Addendum: One other thing I try to do is avoid talking about education in the negative. So I rarely talk to kids about what they "shouldn't be doing" or what they "can't do. I prefer to talk about what they can and should do. This is not mere phraseology. If you are a twelve-year old black kid who dreams of being the next Kendrick Lamar or Lebron James, I don't really see a problem. If you are are 12-year old black kid who only dreams of being that, I do see a problem. My argument to you is not that you should stop dreaming of rapping or playing ball, my argument is that you should dream about much more. That is part of the magic of being 12.

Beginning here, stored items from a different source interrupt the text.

Calculated properties

formula & space group & system & theory & remark & result \\
\hline
clean W(110) surface & - & C atom (bonded to H and 2 C, and to 2 W of the surface) of intact adsorbed Ru(EtCp)2, coverage 0.88 per nm² & r2SCAN ΔSCF on r2SCAN+rVV10 geometries & its lab check passed, but had no case like this; partly dissociated, with a bond stretched by over 18% & core-level C 1s binding energy (from the Fermi level, calibrated to one measured line) 284.76 eV \\
low-cristobalite SiO$_{2}$ (101) facet terminated by single silanols at 4.9/nm² & - & Si atom (bonded to 2 Cl, and to O of the surface) of intact adsorbed SiCl2, coverage 0.61 per nm² & r2SCAN ΔSCF on r2SCAN+rVV10 geometries & its lab check passed, but had no case like this; at best metastable, as a reacted form is lower & core-level Si 2p3/2 binding energy (from the vacuum level of the adsorbate-free surface, calibrated to one measured line) 107.82 eV; core-level Si 2p3/2 binding-energy shift (relative to the substrate's own line) -0.83 eV; initial-state part of the Si 2p3/2 shift (relative to the substrate's own line) -0.59 eV; final-state (screening) part of the Si 2p3/2 shift (relative to the substrate's own line) -0.24 eV \\
pre-reaction complex for the gas-phase abstraction reaction Ti(CH$_{3}$)Cl$_{3}$ + H → Ti(CH$_{3}$)Cl$_{2}$ + HCl & - & doublet & PBE0-D3(BJ)//ωB97X-D3(BJ) & not checked against measurements & enthalpy at 298 K relative to the separated reactants -2.0 kJ/mol \\
InGaZnO$_{4}$ in a low-density amorphous state at 5.24 g/cm³ & - & Ga atom (bonded to 4 O; 3.12 Å from the defect) at interstitial H (charge -1; as H on metal; nearest metals Ga at 1.6 Å, In at 2.0 Å, Ga at 2.9 Å, Ga at 3.1 Å and Ga at 3.1 Å) & r²SCAN & not checked against measurements; a learned potential made the glass; usually not the lowest form at this charge; without the cell's charged background, about 0.2 eV higher per unit of positive charge; with the core hole its sign may differ & initial-state Ga 1s binding-energy shift (relative to its element's mean in the defect-free film) -0.29 eV; initial-state Ga 1s binding-energy shift (relative to the same atom without the defect) -0.34 eV \\
an isolated pair of neutral H and Hf atoms & - & lowest electronic state found, head-on collision, by centre-of-mass energy & scalar-relativistic PBE0 & not checked against measurements; lacks spin-orbit coupling, which matters here & distance of closest approach (at 1 eV) 1.244 Å; distance of closest approach (at 3 eV) 1.155 Å; distance of closest approach (at 10 eV) 0.977 Å; distance of closest approach (at 30 eV) 0.764 Å; distance of closest approach (at 100 eV) 0.540 Å \\
Ru & P63/mmc & interstitial O at the I1 stacking fault on (0001) & RPBE on r2SCAN geometries & not checked against measurements & segregation energy (on the lowest site in the fault, negative if bound) -0.759 eV \\
acetic acid on the clean GaAs(110) surface & - & coverage 0.74 per nm², intact & RPBE-D3//r2SCAN+rVV10 & the same calculation in r2SCAN+rVV10 missed its lab check & adsorption energy (negative if bound) -0.71 eV \\
F at the [1-10] Σ11 (332) symmetric tilt grain boundary in bcc Mo & - & one solute atom per 0.93 nm² & r²SCAN & only its sign was checked against measurements & Rice-Wang change in the work of separation per solute atom (negative if embrittling) (solute at its most stable site on either fracture surface) -3.30 eV; change in the work of separation per area (solute at its most stable site on either fracture surface) -0.57 J/m² \\
the gas-phase dissociative electron attachment e⁻ + CoH(chd) → CoH⁻ + chd & - & chd: 1,3-cyclohexadiene & r2SCAN-D4//ωB97X-D3(BJ) & not checked against measurements; a ground state's spin is unsure & thermochemical threshold energy at 0 K 1.32 eV \\
Si(100)-(2×1) with two H atoms per dimer, one at each end & - & Cl atom (bonded to Si of the surface) of reacted SOCl2 (split into ClOS (on Si) and Cl (on Si)), coverage 0.85 per nm² & r2SCAN ΔSCF on r2SCAN+rVV10 geometries & not checked against measurements; other products may be lower & core-level Cl 2p3/2 binding-energy shift (relative to Cl bonded to S in gaseous SOCl2) -2.43 eV; initial-state part of the Cl 2p3/2 shift (relative to Cl bonded to S in gaseous SOCl2) -0.88 eV; final-state (screening) part of the Cl 2p3/2 shift (relative to Cl bonded to S in gaseous SOCl2) -1.55 eV \\
monoclinic ZrO2 & P21/c & interstitial H next to interstitial H, charge -1, spin 1/2, about C1 symmetry, nucleus: Zr with 7 O at 2.05 to 2.28 Å, 5.72 Å from the atom with the most spin & PBEsol on HSE06 geometries & not checked against measurements; this charge is never the stable one & quadrupole coupling eQVzz/h of ⁹¹Zr -23.4 MHz \\
H interstitial in amorphous In-Zn-O (In:Zn = 5:1) & - & 174-atom sample no. 1 & HSE06 (relaxed in HSE06) + transition-state theory with r2SCAN prefactors & a learned potential made the glass; the activation energy is too high, to judge by measurements & activation energy of the defect's diffusivity (charge +1, 100 to 400 °C) 1.08 eV; log10 of the diffusivity's Arrhenius prefactor in cm²/s (charge +1, 100 to 400 °C) -2.4 \\
an isolated pair of neutral S and Ar atoms & - & lowest electronic state found, classical scattering by the repulsive part of the potential, by centre-of-mass energy & scalar-relativistic r2SCAN & not checked against measurements & momentum-transfer cross section (at 100 eV) 3.35 Å²; momentum-transfer cross section (at 300 eV) 1.93 Å²; momentum-transfer cross section (at 1000 eV) 0.827 Å²; momentum-transfer cross section (at 3000 eV) 0.355 Å² \\
clean α-Al$_{2}$O$_{3}$(0001) surface & - & ordered monolayer of the thiol C11H22S (R-SH → RS* + H*, R = undec-10-enyl, H* on a surface anion), 3.41 molecules per nm², 2 per cell & rev-vdW-DF2 & this kind of calculation missed its lab check; such tilts were far too large & mean tilt of the tails from the surface normal 52.5 degrees \\
hydroxyl-covered monoclinic HfO$_{2}$(-111) with OH densities of 2.3 nm⁻² (terminal) and 2.3 nm⁻² (bridging) & - & surface O atom (bonded to Hf, and to Hf of the adsorbate; accepting an H bond from O; level with the adsorbate-free surface's top heavy atom) beside the adsorbed product of the step O-H* + HfCp2Me2 → O-Hf(C5H5)2Me* + CH4, coverage 0.76 per nm² & r2SCAN ΔSCF on r2SCAN+rVV10 geometries & its lab check passed, but had no case like this; the product may have lower forms & core-level O 1s binding energy (from the vacuum level of the adsorbate-free surface, calibrated to one measured line) 534.60 eV; core-level O 1s binding-energy shift (relative to the substrate's own line) -0.60 eV; initial-state part of the O 1s shift (relative to the substrate's own line) -0.60 eV; final-state (screening) part of the O 1s shift (relative to the substrate's own line) 0.00 eV \\
zinc blende Al0.75Sc0.25N with Ga on 33.3% of the cation sites & - & stress-free, one quasi-random Al20Ga16Sc12N48 cell & r2SCAN+rVV10 & - & lattice constant a 4.531 Å \\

{"compound": "TlLiTi4O8", "space_group": "F-43m", "method": "MACE-MPA-0 (machine-learned potential)", "lowest optical phonon at the zone centre (negative if imaginary) [cm⁻¹]": 99.23}
{"compound": "yttrium dialuminide", "space_group": "Fd-3m", "method": "PBE", "volume [Å³/atom]": 20}
{"compound": "SnSi4Ge5", "space_group": "Cm", "method": "PBE0@PBE", "calculated band gap [eV]": 1.4}
{"compound": "RuAl2", "space_group": "I4/mmm", "system": "+1% uniaxial strain along [100]", "method": "SCAN", "remark": "without LO-TO splitting", "top optical phonon [cm-1]": 463}
{"compound": "Sr2Bi2Se5", "space_group": "P-3m1", "method": "rev-vdW-DF2", "density [g/cm³]": 6.136, "mean distance to the nearest neighbour [Å]": 2.998, "lattice constant a [Å]": 4.286, "lattice constant c [Å]": 16.81, "mean distance from the Sr site to its 6 nearest neighbours [Å]": 3.082}
{"compound": "Hf3Nb2Mo3N8", "space_group": "Pm", "method": "PET-OMat-S (machine-learned potential)", "remark": "without LO-TO splitting", "top optical phonon [cm-1]": 573}
{"compound": "Hf6CN3", "space_group": "Pm", "system": "-0.75% biaxial strain in the (100) plane", "method": "PET-OMAD-S (machine-learned potential)", "volume [Å³/atom]": 14}
{"compound": "eta2-AlCu", "space_group": "C2/m", "system": "+1.2% biaxial strain in the (100) plane", "method": "EAM (force field)", "energy relative to the unstrained cell [meV/atom]": 2.699, "mean in-plane stress, positive in tension [GPa]": 2.636}
{"compound": "ordered Mg0.6Cd0.2Hg0.2S0.2Se0.8", "space_group": "Pm", "system": "+2.4% biaxial strain in the (001) plane, other dimensions held", "method": "PBEsol", "mean electron mass [m_e]": 0.09}
{"compound": "Hf2TiVSe8", "space_group": "Pm", "method": "PBE", "mean distance from the Se site to its first shell of neighbours [Å]": 2.568}
{"compound": "SmNi4C4", "space_group": "P42/n", "method": "PBE", "energy of formation [eV/atom]": 0.1}
{"compound": "TaSi", "space_group": "P63/mmc", "system": "at 3 GPa", "method": "optB88-vdW", "remark": "without LO-TO splitting", "top optical phonon [cm-1]": 458}
{"compound": "NiRu2", "space_group": "P-3m1", "method": "SevenNet-0 (machine-learned potential)", "lowest optical phonon at the zone centre (negative if imaginary) [cm⁻¹]": 52.89}
{"compound": "InGaAlAs3", "space_group": "P3m1", "system": "-1.5% biaxial strain in the (0001) plane", "method": "B3LYP", "calculated band gap [eV]": 1.0}
{"compound": "Zr2AuCuSi4", "space_group": "P-4m2", "method": "PBEsol", "lattice constant a [Å]": 3.726, "lattice constant c [Å]": 9.140, "density [g/cm³]": 7.268, "mean distance to the nearest neighbour [Å]": 2.612}
{"compound": "GePb3", "space_group": "P-4m2", "method": "AM05", "density of states within about 0.2 eV of the Fermi level [states/eV per atom]": 0.277, "mean Fermi velocity [10⁵ m/s]": 6.548}
{"compound": "Al2NP", "space_group": "P3m1", "method": "LDA", "lowest optical phonon at the zone centre (negative if imaginary) [cm⁻¹]": 149.7}
{"compound": "NbSnS2Se2", "space_group": "Cm", "method": "rev-vdW-DF2", "energy of formation [eV/atom]": -0.5}
{"compound": "Cu2Cd2N", "space_group": "P4/mmm", "method": "PET-OMat-S (machine-learned potential)", "elastic constant C44 [GPa]": 3.39, "highest zone-centre vibration of the computed cell [cm⁻¹]": 553.6, "Poisson's ratio (Hill average)": 0.388}
{"compound": "TlI", "system": "sheet, +0.5% biaxial strain in its plane", "method": "PBEsol", "mean electron mass [m_e]": 0.23}
{"compound": "Ta2Si3C5", "space_group": "I-4m2", "system": "+1.6% biaxial strain in the (001) plane", "method": "r2SCAN", "density of states within about 0.2 eV of the Fermi level [states/eV per atom]": 0.401}
{"compound": "LiCuH2", "space_group": "I-42d", "method": "MACE-MPA-0 (machine-learned potential)", "elastic Debye temperature [K]": 446.9}
{"compound": "titanium dioxide", "space_group": "P42/nmc", "system": "on the lattice of HfO2", "method": "MS2", "calculated smallest direct gap [eV]": 2.446, "measured": "unstrained TiO2 (anatase, I41/amd): smallest direct gap 3.5 eV"}
{"compound": "selenium", "space_group": "P3121", "system": "+1.5% uniaxial strain along [0001]", "method": "HSE06@PBE", "remark": "doubtful: the k-points may have missed a band edge, or a crossing of bands", "calculated smallest direct gap [eV]": 0.905, "measured": "unstrained Se (P3221): smallest direct gap 1.95 eV (at an unstated temperature)"}
{"compound": "WMo2VS8", "space_group": "Imm2", "system": "-3.6% biaxial strain in the (010) plane, other dimensions held", "method": "rev-vdW-DF2", "calculated band gap [eV]": 0.0}
{"compound": "RbLiCrO3", "space_group": "Cmcm", "method": "PBE+U", "energy of formation [eV/atom]": -2.0}
{"compound": "Ga7N4P3", "space_group": "R3m", "system": "+3% uniaxial strain along [0001]", "method": "PBEsol", "mean transverse strain [%]": -0.692}
{"compound": "TaNiAl", "space_group": "Amm2", "method": "PBE", "energy of formation [eV/atom]": -0.4}
{"compound": "β-zirconium nitride chloride", "method": "PBE+D3(BJ)", "remark": "without LO-TO splitting", "top optical phonon [cm-1]": 608, "measured": "highest zone-centre phonon 601 cm⁻¹ (Raman scattering)"}
{"compound": "ScAg2", "space_group": "I4/mmm", "system": "+1.5% uniaxial strain along [110]", "method": "PBE", "lattice constant a [Å]": 3.594, "lattice constant c [Å]": 8.925, "density [g/cm³]": 7.513, "mean distance to the nearest neighbour [Å]": 2.926, "shortest distance from Ag to its first shell of neighbours [Å]": 2.926, "longest distance from Ag to its first shell of neighbours [Å]": 2.980, "measured": "unstrained ScAg2 (MoSi2 type, I4/mmm): a = 3.519, c = 8.992 Å"}
{"compound": "TiW3", "space_group": "P2/m", "system": "-0.75% uniaxial strain along [001]", "method": "LDA", "lattice constant a [Å]": 2.735, "lattice constant b [Å]": 4.407, "lattice constant c [Å]": 5.114, "density [g/cm³]": 16.41, "mean distance to the nearest neighbour [Å]": 2.662, "shortest distance from Ti to its first shell of neighbours [Å]": 2.675}
{"compound": "ZrTiS4", "space_group": "P-3m1", "system": "+2.4% biaxial strain in the (0001) plane", "method": "MACE-MPA-0+D3(BJ) (machine-learned potential)", "energy relative to the unstrained cell [meV/atom]": 11.85, "mean in-plane stress, positive in tension [GPa]": 3.676}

Task: estimate the HSE06 on r²SCAN geometries result for an O atom (bonded to 3 In and 1 Zn; 2.45 Å from the defect) at an O vacancy (charge +2; the missing O was bonded to 4 In and 1 Zn; nearest metals Zn at 2.2 Å, In at 2.5 Å, In at 2.6 Å, In at 2.7 Å and In at 2.8 Å) in a-InZnO (In:Zn = 5:1) (remark: such values missed their lab check; a learned potential made the glass; the sign means little, as η is near 1).
Answer: ¹⁷O C_Q 1.47 MHz

Task: estimate the LAK on r²SCAN geometries result for an O atom (bonded to 1 Ga and 2 Zn; 3.14 Å from the defect) at an O vacancy (charge +2; the missing O was bonded to 2 Ga and 2 Zn; nearest metals Ga at 2.5 Å, Zn at 2.6 Å, Zn at 3.0 Å, Ga at 3.1 Å and Zn at 3.1 Å) in a-GaZnO (Ga:Zn = 1:1) (remark: such values missed their lab check; a learned potential made the glass).
Answer: ¹⁷O C_Q 3.72 MHz

Q: What does LAK on r²SCAN geometries give for an O atom (bonded to 2 In and 1 Zn; to 2 In and 2 Zn without the defect; 3.62 Å from the defect) at interstitial H (charge +1; as a hydroxyl; nearest metals Zn at 2.4 Å, Zn at 2.6 Å, In at 2.7 Å, Ga at 3.0 Å and In at 3.0 Å) in amorphous InGaZnO4 quenched at 270 K/ps (remark: such values missed their lab check; a learned potential made the glass; includes a lasting rearrangement of the glass)?
A: The ¹⁷O C_Q is 4.72 MHz.

Task: estimate the DFT (r2SCAN) result for an O atom (bonded to 3 In and 1 Zn; 3.68 Å from the defect) at an O vacancy holding one H (charge +1; as H on metal; the missing O was bonded to 1 In and 3 Zn; nearest metals Zn at 2.0 Å, Zn at 2.1 Å, Zn at 2.4 Å, In at 2.5 Å and In at 3.0 Å) in amorphous indium gallium zinc oxide with an atomic ratio of In:Ga:Zn = 3:1:1 (remark: such values missed their lab check; a learned potential made the glass).
Answer: ¹⁷O C_Q 1.89 MHz and asymmetry parameter η of the electric field gradient tensor 0.62

Q: What does HSE06 on r²SCAN geometries give for an O atom (bonded to 2 In and 1 Ga; 3.28 Å from the defect) at an O vacancy (charge 0; the missing O was bonded to 1 In and 2 Ga; nearest metals In at 1.7 Å, Ga at 1.8 Å, Ga at 2.5 Å, Ga at 3.3 Å and In at 3.4 Å) in a-InGaO (In:Ga = 2:1) (remark: such values missed their lab check; a learned potential made the glass; includes a lasting rearrangement of the glass)?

One problem with being from highly segregated communities (as most black kids are) is that you tend to have less exposure to the world. I had more exposure then virtually any of my friends, and that still wasn't much. When you don't have much exposure to the world the options you see for yourself tend to be limited--you can't really dream about that which you don't know exists. I would argue that the exposure granted by education is a potent antidote to the kind of provincialism that you must necessarily see in segregated communities. So my argument to black twelve year-old boy isn't that he should stop dreaming of being a rapper or a ball player, but that he should understand that that isn't the end of their possibilities. And one way to see more of what it is possible is education.
I would not urge you simply to get off the PlayStation. I would urge you to understand who made the game. I would not urge you to take down your King James poster. I would urge you to think about the business that makes him possible. Perhaps you'd like to be part of that business some day. I would urge you think about what Kendrick is doing in his lyrics, to think about music. Do you know how to read music? Have you learned an instrument? Would that interest you? How about poetry? Have you ever read any? Would you consider trying to write some of your own?
I think we all get frustrated with the state of our community. I think it is easy to turn that frustration into a kind of catharsis by denigrating the dreams of children. I believe in taking the dreams of children seriously, and then challenging them to take their own dreams seriously. Again--ownership.
Again, I can only draw from my personal biography. I am doubtful that I could have been shamed into making better choices. Some people probably can be. There's was plenty of shaming around me as a child. But I did not take education seriously until I saw something in it for me, aside from what everyone else thought.